Outsider Peter Obi came up short in Nigeria’s presidential race, but his upstart campaign has redrawn the political map in Africa’s biggest democracy.
(Bloomberg) — Outsider Peter Obi came up short in Nigeria’s presidential race, but his upstart campaign has redrawn the political map in Africa’s biggest democracy.
Under Obi, the Labour Party — whose candidate won just 0.02% of the vote in 2019 — secured nearly a quarter of the ballots this year, winning a dozen of the country’s 37 states and territories. It wasn’t enough to beat president-elect Bola Tinubu of the ruling All Progressives Congress, but it was an unprecedented rebuke of the two major parties that have dominated Nigerian politics since democracy returned in 1999.

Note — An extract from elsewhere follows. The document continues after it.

[-2.834, 3.216, -15.925], [-4.318, 11.418, -15.936], [-7.285, 5.428, -15.9], [-0.073, 7.408, -14.272], [-1.536, 4.468, -14.256], [-4.54, 9.635, -14.263], [2.378, 8.069, -14.304], [-2.041, 10.219, -14.284], [0.907, 5.084, -14.299], [-3.58, 7.307, -14.323], [-6.009, 6.714, -14.219], [-0.567, 2.111, -14.251], [-5.037, 4.343, -14.26], [1.436, 10.417, -14.158], [-3.014, 12.557, -14.165], [-1.986, 6.54, -13.015], [-5.057, 11.696, -12.972], [-7.922, 5.705, -12.944], [-3.448, 3.654, -12.89], [-6.442, 8.842, -12.885], [-0.518, 9.436, -12.868], [-2.075, 11.709, -11.504], [-2.305, 1.55, -11.354], [-6.809, 6.932, -10.963], [2.452, 6.424, -10.926], [-2.276, 6.731, -10.574], [-0.188, 2.256, -9.356], [-0.012, 11.178, -9.429], [0.156, 6.716, -9.265], [-4.208, 11.153, -9.292], [-4.625, 6.707, -9.2], [-4.466, 4.333, -7.834], [-4.461, 9.016, -7.791], [-0.0, -0.002, -7.876], [-0.013, 4.433, -7.828], [-0.007, 9.056, -7.853], [-6.702, 4.468, -6.376], [2.234, 4.468, -6.376], [2.234, 8.936, -6.376], [-2.234, 4.468, -6.376], [-2.234, 8.936, -6.376], [-2.234, 11.169, -4.653], [-6.702, 6.702, -4.653], [2.234, 6.702, -4.653], [-2.234, 2.234, -4.653], [-2.234, 6.702, -4.653], [0.0, 11.169, -2.929], [-4.468, 6.702, -2.929], [-4.468, 11.169, -2.929], [0.0, 2.234, -2.929], [0.0, 6.702, -2.929], [-4.468, 4.468, -1.464], [-4.468, 8.936, -1.464], [0.0, 0.0, -1.464], [0.0, 4.468, -1.464], [0.0, 8.936, -1.464], [-6.702, 4.468, 0.0], [2.234, 4.468, 0.0], [2.234, 8.936, 0.0], [-2.234, 4.468, 0.0], [-2.234, 8.936, 0.0], [-2.234, 11.169, 1.724], [-6.702, 6.702, 1.724], [2.234, 6.702, 1.724], [-2.234, 2.234, 1.724], [-2.234, 6.702, 1.724], [0.0, 11.169, 3.447], [-4.468, 6.702, 3.447], [-4.468, 11.169, 3.447], [0.0, 2.234, 3.447], [0.0, 6.702, 3.447], [-4.468, 4.468, 4.912], [-4.468, 8.936, 4.912], [0.0, 0.0, 4.912], [0.0, 4.468, 4.912], [0.0, 8.936, 4.912], [-6.702, 4.468, 6.376], [2.234, 4.468, 6.376], [2.234, 8.936, 6.376], [-2.234, 4.468, 6.376], [-2.234, 8.936, 6.376], [-2.254, 11.177, 8.092], [-6.72, 6.693, 8.107], [2.227, 6.704, 8.092], [-2.229, 2.238, 8.103], [-2.22, 6.696, 8.094], [-4.462, 6.636, 9.794], [-4.486, 2.276, 9.799], [-4.484, 11.274, 9.816], [0.007, 6.639, 9.826], [-0.014, 2.218, 9.853], [-4.52, 8.963, 11.085], [0.038, 8.931, 11.154], [-0.032, 4.427, 11.354], [-4.477, 4.448, 11.378], [-0.006, 0.043, 11.416], [-2.271, 8.92, 12.503], [-6.624, 8.824, 12.665], [2.122, 9.045, 12.798], [-2.247, 4.268, 12.882], [-6.694, 4.646, 12.933], [-2.866, 6.669, 14.109], [-1.922, 11.133, 14.162], [2.122, 6.67, 14.269], [-6.111, 6.951, 14.9], [-2.425, 2.045, 15.044], [0.257, 2.161, 16.358], [-4.094, 4.506, 16.38], [3.357, 8.115, 16.393], [-1.134, 10.419, 16.442], [1.824, 5.279, 16.456], [-2.632, 7.432, 16.495], [-6.664, 7.57, 17.658], [-3.633, 2.378, 17.682], [-4.25, 8.211, 17.778], [-5.668, 5.248, 17.759], [1.777, 8.951, 17.755], [-2.699, 11.193, 17.81], [-8.177, 4.595, 17.718], [-0.707, 8.316, 17.736], [0.268, 5.999, 17.822], [-1.197, 2.99, 17.794], [-2.2, 5.367, 17.753], [-5.169, 10.578, 17.775], [-7.933, 6.375, 19.414], [-0.483, 10.098, 19.424], [-6.469, 9.324, 19.443], [-3.477, 4.12, 19.431], [-1.984, 7.116, 19.454], [-4.95, 12.324, 19.458], [-1.432, 1.245, 19.614], [-4.428, 6.461, 19.623], [-2.916, 9.436, 19.631], [-5.895, 3.486, 19.63], [0.062, 4.225, 19.642], [1.552, 7.206, 19.641], [-3.49, 11.59, 20.851], [0.965, 9.358, 20.835], [-4.996, 8.608, 20.84], [-0.524, 6.38, 20.851], [-6.492, 5.637, 20.833], [-2.016, 3.4, 20.841], [2.426, 6.764, 21.955], [-2.043, 8.998, 21.95], [0.934, 3.785, 21.956], [-3.534, 6.018, 21.95], [-0.55, 0.806, 21.95], [-5.019, 3.044, 21.95], [-4.418, 12.047, 23.142], [0.046, 9.816, 23.132], [-5.911, 9.068, 23.14], [-1.442, 6.836, 23.142], [-7.399, 6.094, 23.138], [-2.931, 3.858, 23.138], [-3.482, 9.714, 23.401], [0.986, 7.483, 23.401], [-4.972, 6.738, 23.399], [-0.503, 4.507, 23.403], [-6.458, 3.764, 23.398], [-1.991, 1.526, 23.396], [-5.716, 10.832, 24.918], [-1.25, 8.6, 24.914], [-7.204, 7.858, 24.922], [-2.739, 5.623, 24.922], [-8.695, 4.88, 24.915], [-4.23, 2.646, 24.911], [0.79, 5.72, 25.183], [-3.681, 7.952, 25.183], [-0.698, 2.746, 25.179], [-5.166, 4.98, 25.178], [2.28, 8.697, 25.171], [-2.19, 10.93, 25.17], [-4.278, 10.112, 26.369], [0.188, 7.882, 26.362], [-5.768, 7.139, 26.373], [-1.303, 4.906, 26.372], [-7.257, 4.16, 26.363], [-2.787, 1.928, 26.356], [1.702, 5.266, 27.489], [-2.772, 7.492, 27.483], [0.217, 2.296, 27.478], [-4.255, 4.521, 27.478], [3.207, 8.23, 27.46], [-1.272, 10.473, 27.459]]}}, {"contact_face": "(010)", "contact_strains_percent": [5.5, -0.7], "area_angstrom2": 99.8, "formula": "Cd25P72Te40W36Zn20", "electron_barrier_eV": 0.61, "hole_barrier_eV": 0.87, "interface_energy_J_per_m2": 1.62, "k_mesh": [4, 2, 1], "largest_force_eV_per_angstrom": 0.082, "relaxation_settled": true, "thickest_mixed_layer_angstrom": 0.0, "contact_atoms": 108, "contact_atoms_over_3.6_angstrom_from_the_semiconductors": 86, "structure_from_the_learned_potential": {"lattice_angstrom": [[4.468, 4.468, 0.0], [-13.403, 8.936, 0.0], [4.044, -4.179, 44.755]], "species": ["W", "W", "W", "W", "W", "W", "P", "P", "P", "P", "P", "P", "P", "W", "P", "W", "P", "W", "W", "P", "P", "P", "W", "W", "P", "P", "P", "P", "P", "P", "Cd", "Cd", "Cd", "Cd", "Cd", "Te", "Te", "Te", "Te", "Te", "Zn", "Zn", "Zn", "Zn", "Zn", "Te", "Te", "Te", "Te", "Te", "Cd", "Cd", "Cd", "Cd", "Cd", "Te", "Te", "Te", "Te", "Te", "Zn", "Zn", "Zn", "Zn", "Zn", "Te", "Te", "Te", "Te", "Te", "Cd", "Cd", "Cd", "Cd", "Cd", "Te", "Te", "Te", "Te", "Te", "Zn", "Zn", "Zn", "Zn", "Zn", "Te", "Te", "Te", "Te", "Te", "Cd", "Cd", "Cd", "Cd", "Cd", "Te", "Te", "Te", "Te", "Te", "Zn", "Zn", "Zn", "Zn", "Zn", "Te", "Te", "Te", "Te", "Te", "Cd", "Cd", "Cd", "Cd", "Cd", "P", "P", "P", "P", "P", "P", "W", "W", "P", "P", "W", "P", "W", "P", "P", "W", "W", "P", "P", "P", "P", "P", "P", "P", "W", "W", "W", "W", "W", "W", "P", "P", "P", "P", "P", "P", "P", "P", "P", "P", "P", "P", "W", "W", "W", "W", "W", "W", "P", "P", "P", "P", "P", "P", "P", "P", "P", "P", "P", "P", "W", "W", "W", "W", "W", "W", "P", "P", "P", "P", "P", "P", "P", "P", "P", "P", "P", "P"], "cartesian_positions_angstrom": [[2.141, 2.39, -16.155], [-5.316, 9.832, -16.152], [-1.586, 6.116, -16.126], [-0.112, 0.152, -16.145], [-7.546, 7.594, -16.126], [-3.829, 3.871, -16.106], [-7.827, 10.103, -15.985], [-10.066, 7.874, -15.98], [-0.402, 2.655, -15.928], [1.859, 4.922, -15.925], [-4.128, 6.378, -15.916], [-1.872, 8.647, -15.909], [-11.924, 9.742, -14.295], [-7.189, 11.692, -14.281], [-2.249, 4.534, -14.24], [-9.417, 9.472, -14.269], [-9.7, 11.976, -14.253], [0.271, 4.253, -14.246], [-3.477, 7.985, -14.236], [-5.984, 8.278, -14.234], [-8.255, 6.042, -14.228], [-0.037, 6.783, -14.197], [-1.966, 2.027, -14.127], [-5.724, 5.774, -14.118], [-9.588, 7.409, -12.974], [0.252, 2.143, -12.974], [-7.328, 9.574, -12.97], [-3.524, 5.863, -12.954], [2.331, 4.32, -12.92], [-1.424, 8.107, -12.887], [-6.524, 6.456, -11.433], [-2.319, 2.314, -11.316], [2.048, 2.681, -10.906], [-6.587, 10.869, -10.872], [-2.284, 6.731, -10.797], [-8.976, 11.178, -9.378], [-8.735, 6.632, -9.361], [0.078, 6.665, -9.314], [-4.597, 6.742, -9.254], [-0.182, 2.284, -9.253], [-8.932, 8.908, -7.88], [-4.466, 4.467, -7.847], [-4.46, 8.96, -7.796], [0.005, 0.005, -7.845], [0.001, 4.473, -7.788], [-11.169, 8.936, -6.376], [-2.234, 8.936, -6.376], [-6.702, 8.936, -6.376], [2.234, 4.468, -6.376], [-2.234, 4.468, -6.376], [-6.702, 11.169, -4.653], [-2.234, 6.702, -4.653], [-6.702, 6.702, -4.653], [-11.169, 11.169, -4.653], [-2.234, 2.234, -4.653], [-8.936, 6.702, -2.929], [0.0, 6.702, -2.929], [-4.468, 6.702, -2.929], [-8.936, 11.169, -2.929], [0.0, 2.234, -2.929], [-8.936, 8.936, -1.464], [-4.468, 4.468, -1.464], [-4.468, 8.936, -1.464], [0.0, 0.0, -1.464], [0.0, 4.468, -1.464], [-11.169, 8.936, 0.0], [-2.234, 8.936, 0.0], [-6.702, 8.936, 0.0], [2.234, 4.468, 0.0], [-2.234, 4.468, 0.0], [-6.702, 11.169, 1.724], [-2.234, 6.702, 1.724], [-6.702, 6.702, 1.724], [-11.169, 11.169, 1.724], [-2.234, 2.234, 1.724], [-8.936, 6.702, 3.447], [0.0, 6.702, 3.447], [-4.468, 6.702, 3.447], [-8.936, 11.169, 3.447], [0.0, 2.234, 3.447], [-8.936, 8.936, 4.912], [-4.468, 4.468, 4.912], [-4.468, 8.936, 4.912], [0.0, 0.0, 4.912], [0.0, 4.468, 4.912], [-11.169, 8.936, 6.376], [-2.234, 8.936, 6.376], [-6.702, 8.936, 6.376], [2.234, 4.468, 6.376], [-2.234, 4.468, 6.376], [-6.638, 11.167, 8.103], [-2.252, 6.7, 8.105], [-6.72, 6.705, 8.1], [-11.153, 11.169, 8.096], [-2.23, 2.236, 8.068], [0.017, 6.662, 9.788], [-0.012, 2.255, 9.789], [-8.898, 11.136, 9.794], [-4.498, 6.72, 9.836], [-8.91, 6.671, 9.904], [-8.937, 13.399, 11.18], [-4.486, 4.436, 11.202], [-8.929, 8.934, 11.317], [0.006, 4.456, 11.295], [-4.43, 8.904, 11.387], [-11.232, 9.117, 12.68], [-2.277, 4.575, 12.68], [2.283, 4.372, 12.735], [-2.135, 8.706, 12.809], [-6.708, 8.964, 12.858], [-2.264, 2.26, 14.224], [-6.417, 6.561, 14.325], [-7.133, 11.363, 14.347], [2.152, 2.312, 14.751], [-1.996, 6.501, 14.87], [0.829, 5.854, 16.315], [-8.793, 11.04, 16.348], [-1.398, 3.492, 16.383], [-5.103, 7.293, 16.404], [-7.418, 5.08, 16.402], [-11.082, 8.653, 16.408], [-1.304, 5.693, 17.548], [-10.964, 10.873, 17.562], [2.148, 4.474, 17.634], [-1.579, 8.222, 17.661], [-3.516, 3.444, 17.665], [-3.812, 5.95, 17.67], [-8.72, 13.102, 17.68], [-7.517, 9.67, 17.689], [-0.07, 2.216, 17.673], [-5.007, 9.386, 17.701], [-7.225, 7.156, 17.707], [-9.75, 7.426, 17.732], [0.289, 6.304, 19.338], [-1.911, 4.091, 19.344], [-9.393, 11.511, 19.359], [-11.595, 9.303, 19.364], [-7.88, 5.567, 19.408], [-5.641, 7.793, 19.414], [0.599, 3.796, 19.544], [-3.126, 7.516, 19.559], [-9.088, 9.017, 19.585], [-1.645, 1.555, 19.564], [-5.366, 5.286, 19.585], [-6.859, 11.232, 19.594], [-9.102, 6.775, 20.754], [0.587, 1.564, 20.723], [-3.123, 5.284, 20.718], [-6.858, 9.017, 20.749], [2.818, 3.798, 20.721], [-0.9, 7.51, 20.719], [-6.094, 6.008, 21.916], [-9.822, 9.737, 21.921], [-0.137, 4.521, 21.9], [-3.861, 8.246, 21.912], [-7.589, 11.971, 21.915], [-2.371, 2.285, 21.894], [-8.344, 6.024, 23.05], [-12.069, 9.751, 23.045], [-2.379, 4.531, 23.031], [-6.108, 8.258, 23.048], [-9.836, 11.984, 23.044], [-0.147, 6.764, 23.032], [-8.639, 8.552, 23.346], [1.043, 3.338, 23.331], [-2.675, 7.055, 23.327], [-6.407, 10.787, 23.346], [-1.192, 1.105, 23.332], [-4.908, 4.821, 23.332], [-6.774, 6.686, 24.851], [-10.502, 10.413, 24.857], [-0.811, 5.189, 24.843], [-4.54, 8.918, 24.852], [-8.267, 12.645, 24.859], [-3.045, 2.956, 24.846], [-4.242, 6.39, 25.139], [-7.97, 10.12, 25.157], [1.717, 4.901, 25.151], [-2.008, 8.625, 25.139], [-10.206, 7.885, 25.157], [-0.518, 2.664, 25.151], [-7.956, 7.87, 26.28], [1.726, 2.655, 26.292], [-1.992, 6.373, 26.264], [-5.722, 10.103, 26.274], [-0.51, 0.422, 26.287], [-4.229, 4.14, 26.267], [-5.006, 7.146, 27.438], [-8.724, 10.875, 27.471], [0.968, 5.656, 27.462],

The former Anambra state governor won areas previously dominated by the main opposition Peoples Democratic Party. But his biggest victory came in Lagos state, the country’s commercial hub, where he narrowly beat Tinubu on his political home turf.
Lagos will be the scene of Tinubu’s first political test as president-elect on March 11, when the state holds gubernatorial elections. He has handpicked every governor since serving in the post from 1999 to 2007.
Labour’s energized youthful voting base has already set its sights on Lagos, which has an economy larger than most African countries. Its candidate, Gbadebo Rhodes-Vivour, will face off against incumbent Babajide Sanwo-Olu of the APC and the PDP’s Abdul-Azeez Olajide Adediran.